§ **Passage**:
Section 5.3 Powers. Except as otherwise expressly provided by the DGCL or this Certificate of Incorporation, the management of the business and the conduct of the affairs of the Corporation shall be vested in its Board of Directors.
Section 5.4 Election.
(a) Ballot Not Required. The directors of the Corporation need not be elected by written ballot unless the Bylaws of the Corporation so provide.
(b) Notice. Advance notice of stockholder nominations for the election of directors shall be given in the manner and to the extent provided in the Bylaws of the Corporation.
ARTICLE VI
STOCKHOLDER ACTION
No action that is required or permitted to be taken by the stockholders of the Corporation at any annual or special meeting of stockholders may be effected by written consent of stockholders in lieu of a meeting of stockholders.
ARTICLE VII
SPECIAL MEETINGS OF STOCKHOLDERS
Except as otherwise provided for or fixed pursuant to the provisions of Article IV of this Certificate of Incorporation relating to the rights of holders of any series of Preferred Stock, a special meeting of the stockholders of the Corporation may be called at any time only by the Board of Directors, or by the Chairman of the Board of Directors with the concurrence of a majority of the Board of Directors. Only such business shall be conducted at a special meeting of stockholders as shall have been brought before the meeting pursuant to the Corporation’s notice of meeting.
ARTICLE VIII
EXISTENCE
The Corporation shall have perpetual existence.
ARTICLE IX
BUSINESS COMBINATIONS
In addition to any vote required by law, the affirmative vote of the holders of at least 66 2/3% in voting power of the issued and outstanding stock entitled to vote generally in the election of directors shall be required for the approval of any proposal for the Corporation to merge or consolidate with any other entity where a vote is otherwise required by law, or to sell, lease, or exchange substantially all of its assets or business.
ARTICLE X
AMENDMENT
Section 10.1 Amendment of Certificate of Incorporation. The Corporation reserves the right to amend, alter, change or repeal any provision contained in this Certificate of Incorporation, in the manner now or hereafter prescribed by the laws of the State of Delaware, and all rights conferred herein are granted subject to this reservation; provided, however, that in addition to any requirements of law and any other provision of this Certificate of Incorporation, and notwithstanding any other provision of this Certificate of Incorporation or any provision of law which might otherwise permit a lesser vote or no vote, the affirmative vote of the holders of at least 66 2/3% in voting power of the issued and outstanding stock entitled to vote generally in the election of directors, voting together as a single class, shall be required to amend or repeal, or adopt any provision inconsistent with, Article V, Article VI, Article VII, Article IX and Article X of this Certificate of Incorporation.

§ **What to produce**:
Using the excerpt from the Certificate of Incorporation, answer these questions.
(a) In what manner and to what extent must advance notice of stockholder nominations for the election of directors be given?
(b) Whose concurrence does the Chairman of the Board of Directors need in order to call a special meeting of the stockholders?
(c) Under Section 10.1, which Articles require the affirmative vote of the holders of at least 66 2/3% in voting power to be amended or repealed?

§ **Data listing**:

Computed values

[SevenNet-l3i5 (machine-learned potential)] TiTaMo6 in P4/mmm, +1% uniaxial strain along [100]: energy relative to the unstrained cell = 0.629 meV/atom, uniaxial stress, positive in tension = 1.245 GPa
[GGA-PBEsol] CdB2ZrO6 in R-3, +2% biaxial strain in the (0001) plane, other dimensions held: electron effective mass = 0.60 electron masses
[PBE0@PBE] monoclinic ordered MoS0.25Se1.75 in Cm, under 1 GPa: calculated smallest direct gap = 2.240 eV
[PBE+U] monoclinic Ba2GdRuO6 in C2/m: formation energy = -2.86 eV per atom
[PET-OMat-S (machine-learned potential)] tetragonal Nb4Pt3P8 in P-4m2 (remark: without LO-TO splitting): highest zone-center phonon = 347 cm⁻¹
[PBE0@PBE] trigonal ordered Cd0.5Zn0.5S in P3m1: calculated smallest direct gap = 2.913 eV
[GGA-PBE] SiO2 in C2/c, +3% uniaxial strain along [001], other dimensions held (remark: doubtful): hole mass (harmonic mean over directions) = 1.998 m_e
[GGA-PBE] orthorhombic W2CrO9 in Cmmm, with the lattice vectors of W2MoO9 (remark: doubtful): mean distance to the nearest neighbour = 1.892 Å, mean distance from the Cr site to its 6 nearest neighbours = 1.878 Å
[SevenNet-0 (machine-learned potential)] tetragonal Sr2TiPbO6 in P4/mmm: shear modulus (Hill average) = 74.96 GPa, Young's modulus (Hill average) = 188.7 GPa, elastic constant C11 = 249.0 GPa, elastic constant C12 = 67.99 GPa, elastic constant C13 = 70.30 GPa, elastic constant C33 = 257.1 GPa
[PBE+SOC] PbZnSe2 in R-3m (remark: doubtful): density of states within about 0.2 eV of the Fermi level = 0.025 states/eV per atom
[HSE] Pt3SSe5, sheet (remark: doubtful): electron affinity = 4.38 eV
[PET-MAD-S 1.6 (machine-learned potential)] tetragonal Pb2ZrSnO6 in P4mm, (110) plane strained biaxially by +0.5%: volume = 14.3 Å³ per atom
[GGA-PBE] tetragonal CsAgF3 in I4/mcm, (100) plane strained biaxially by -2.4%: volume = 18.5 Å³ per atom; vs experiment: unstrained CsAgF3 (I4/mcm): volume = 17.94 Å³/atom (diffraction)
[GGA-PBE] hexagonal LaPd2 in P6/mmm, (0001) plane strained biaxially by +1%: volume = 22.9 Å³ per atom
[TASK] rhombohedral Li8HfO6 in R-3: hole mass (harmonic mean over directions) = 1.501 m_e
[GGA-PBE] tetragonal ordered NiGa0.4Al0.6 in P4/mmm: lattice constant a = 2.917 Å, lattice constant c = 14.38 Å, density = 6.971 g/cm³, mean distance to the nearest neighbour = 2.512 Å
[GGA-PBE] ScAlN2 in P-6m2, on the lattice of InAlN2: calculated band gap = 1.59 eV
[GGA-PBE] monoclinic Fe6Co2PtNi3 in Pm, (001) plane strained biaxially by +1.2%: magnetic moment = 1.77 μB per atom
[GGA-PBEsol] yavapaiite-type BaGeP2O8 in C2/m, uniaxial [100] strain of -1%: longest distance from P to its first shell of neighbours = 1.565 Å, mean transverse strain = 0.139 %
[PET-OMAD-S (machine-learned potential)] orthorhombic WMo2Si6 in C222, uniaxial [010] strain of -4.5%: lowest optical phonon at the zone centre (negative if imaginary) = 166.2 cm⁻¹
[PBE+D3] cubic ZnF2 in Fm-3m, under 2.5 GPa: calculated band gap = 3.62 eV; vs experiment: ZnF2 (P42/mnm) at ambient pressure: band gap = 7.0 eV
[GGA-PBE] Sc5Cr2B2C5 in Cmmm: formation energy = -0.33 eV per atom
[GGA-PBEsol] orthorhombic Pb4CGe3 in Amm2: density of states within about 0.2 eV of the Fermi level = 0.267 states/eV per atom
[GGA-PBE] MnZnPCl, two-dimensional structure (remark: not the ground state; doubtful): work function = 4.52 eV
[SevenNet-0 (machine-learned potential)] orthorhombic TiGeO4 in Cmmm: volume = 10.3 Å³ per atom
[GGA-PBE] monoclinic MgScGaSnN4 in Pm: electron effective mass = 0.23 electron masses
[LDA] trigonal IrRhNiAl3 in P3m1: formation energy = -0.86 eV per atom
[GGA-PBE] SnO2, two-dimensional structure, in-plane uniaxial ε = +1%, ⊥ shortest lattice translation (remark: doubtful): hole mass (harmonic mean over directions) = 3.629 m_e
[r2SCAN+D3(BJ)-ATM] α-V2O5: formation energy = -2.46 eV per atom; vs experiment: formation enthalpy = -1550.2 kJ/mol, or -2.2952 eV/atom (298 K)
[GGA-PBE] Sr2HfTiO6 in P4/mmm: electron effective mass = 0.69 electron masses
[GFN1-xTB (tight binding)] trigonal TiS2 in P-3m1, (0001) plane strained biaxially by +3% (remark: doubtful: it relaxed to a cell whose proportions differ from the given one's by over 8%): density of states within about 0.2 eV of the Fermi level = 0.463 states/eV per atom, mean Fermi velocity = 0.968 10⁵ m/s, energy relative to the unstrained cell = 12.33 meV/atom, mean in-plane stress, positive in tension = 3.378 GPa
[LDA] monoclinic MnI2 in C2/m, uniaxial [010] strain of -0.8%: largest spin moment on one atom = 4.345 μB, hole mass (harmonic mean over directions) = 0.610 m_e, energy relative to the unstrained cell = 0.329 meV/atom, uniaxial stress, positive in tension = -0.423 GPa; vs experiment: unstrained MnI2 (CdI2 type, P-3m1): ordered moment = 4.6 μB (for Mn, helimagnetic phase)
* * *
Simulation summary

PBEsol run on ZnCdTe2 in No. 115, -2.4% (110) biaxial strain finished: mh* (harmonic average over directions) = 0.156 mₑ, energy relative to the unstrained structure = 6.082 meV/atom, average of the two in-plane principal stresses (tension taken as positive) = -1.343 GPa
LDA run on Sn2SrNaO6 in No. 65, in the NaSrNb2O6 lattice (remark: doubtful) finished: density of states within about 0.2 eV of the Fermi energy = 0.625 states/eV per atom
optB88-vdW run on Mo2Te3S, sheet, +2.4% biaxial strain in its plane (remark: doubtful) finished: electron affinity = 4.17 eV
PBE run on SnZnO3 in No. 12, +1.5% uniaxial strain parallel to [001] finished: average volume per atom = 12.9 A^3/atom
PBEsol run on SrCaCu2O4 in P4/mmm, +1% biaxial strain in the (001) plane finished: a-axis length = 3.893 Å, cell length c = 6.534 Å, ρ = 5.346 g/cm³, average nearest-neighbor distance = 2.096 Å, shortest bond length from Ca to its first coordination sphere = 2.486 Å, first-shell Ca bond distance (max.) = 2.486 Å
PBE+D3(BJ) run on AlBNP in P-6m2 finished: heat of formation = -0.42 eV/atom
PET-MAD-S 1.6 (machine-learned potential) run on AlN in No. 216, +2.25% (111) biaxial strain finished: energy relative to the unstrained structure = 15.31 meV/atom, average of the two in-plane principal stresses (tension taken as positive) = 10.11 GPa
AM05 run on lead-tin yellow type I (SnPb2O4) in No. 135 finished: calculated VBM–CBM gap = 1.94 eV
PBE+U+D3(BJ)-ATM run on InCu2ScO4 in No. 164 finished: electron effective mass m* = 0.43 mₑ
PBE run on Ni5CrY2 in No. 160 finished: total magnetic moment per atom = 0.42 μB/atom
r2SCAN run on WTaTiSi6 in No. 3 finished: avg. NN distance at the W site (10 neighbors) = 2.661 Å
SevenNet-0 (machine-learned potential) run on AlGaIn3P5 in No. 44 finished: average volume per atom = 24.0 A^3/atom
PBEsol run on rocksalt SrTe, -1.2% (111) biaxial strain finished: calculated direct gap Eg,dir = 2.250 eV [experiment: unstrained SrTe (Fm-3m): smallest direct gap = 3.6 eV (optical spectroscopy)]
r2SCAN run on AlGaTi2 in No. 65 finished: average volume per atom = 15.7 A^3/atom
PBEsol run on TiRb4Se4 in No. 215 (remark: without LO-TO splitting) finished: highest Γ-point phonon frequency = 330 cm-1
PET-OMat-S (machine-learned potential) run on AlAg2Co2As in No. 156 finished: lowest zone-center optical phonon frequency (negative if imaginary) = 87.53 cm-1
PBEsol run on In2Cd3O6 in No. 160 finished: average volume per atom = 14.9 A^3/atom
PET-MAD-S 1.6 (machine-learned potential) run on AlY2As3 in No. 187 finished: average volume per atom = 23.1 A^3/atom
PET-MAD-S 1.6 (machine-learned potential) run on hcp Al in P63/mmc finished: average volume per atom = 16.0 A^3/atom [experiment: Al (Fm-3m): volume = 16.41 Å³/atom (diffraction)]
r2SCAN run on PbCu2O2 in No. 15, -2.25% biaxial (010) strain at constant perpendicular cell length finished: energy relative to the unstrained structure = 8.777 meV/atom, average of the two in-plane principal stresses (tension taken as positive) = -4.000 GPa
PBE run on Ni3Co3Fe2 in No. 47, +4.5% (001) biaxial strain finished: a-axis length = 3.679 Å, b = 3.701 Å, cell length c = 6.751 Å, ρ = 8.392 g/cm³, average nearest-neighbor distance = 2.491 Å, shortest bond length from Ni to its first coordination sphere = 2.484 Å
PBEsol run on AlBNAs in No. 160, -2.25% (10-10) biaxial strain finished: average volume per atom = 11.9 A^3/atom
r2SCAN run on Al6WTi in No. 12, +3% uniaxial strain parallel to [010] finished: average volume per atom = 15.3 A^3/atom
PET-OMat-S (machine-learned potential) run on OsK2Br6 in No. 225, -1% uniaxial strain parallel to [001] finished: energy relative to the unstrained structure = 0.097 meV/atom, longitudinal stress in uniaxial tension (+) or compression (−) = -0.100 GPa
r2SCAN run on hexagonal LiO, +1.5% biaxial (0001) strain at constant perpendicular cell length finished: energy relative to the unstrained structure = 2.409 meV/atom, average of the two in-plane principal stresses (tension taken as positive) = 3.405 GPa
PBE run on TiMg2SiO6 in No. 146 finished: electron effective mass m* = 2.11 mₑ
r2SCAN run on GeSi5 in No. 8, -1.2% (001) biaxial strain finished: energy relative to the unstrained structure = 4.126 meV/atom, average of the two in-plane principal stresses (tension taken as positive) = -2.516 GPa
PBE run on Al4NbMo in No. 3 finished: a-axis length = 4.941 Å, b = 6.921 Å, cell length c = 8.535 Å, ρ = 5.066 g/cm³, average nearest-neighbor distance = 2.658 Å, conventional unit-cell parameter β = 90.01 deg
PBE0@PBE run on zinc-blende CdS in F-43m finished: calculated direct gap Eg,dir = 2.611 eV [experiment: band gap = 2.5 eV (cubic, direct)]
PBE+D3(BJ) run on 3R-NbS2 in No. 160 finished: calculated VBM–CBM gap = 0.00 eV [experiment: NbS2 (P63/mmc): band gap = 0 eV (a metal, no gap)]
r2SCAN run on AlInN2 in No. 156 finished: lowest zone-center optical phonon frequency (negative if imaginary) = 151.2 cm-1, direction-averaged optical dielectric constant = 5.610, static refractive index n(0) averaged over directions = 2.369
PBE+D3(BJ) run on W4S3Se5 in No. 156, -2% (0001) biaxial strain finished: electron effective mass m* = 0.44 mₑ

§ **Output below**:
(a) It must be given in the manner and to the extent provided in the Bylaws of the Corporation.
(b) The Chairman needs the concurrence of a majority of the Board of Directors.
(c) The vote is required for Article V, Article VI, Article VII, Article IX and Article X.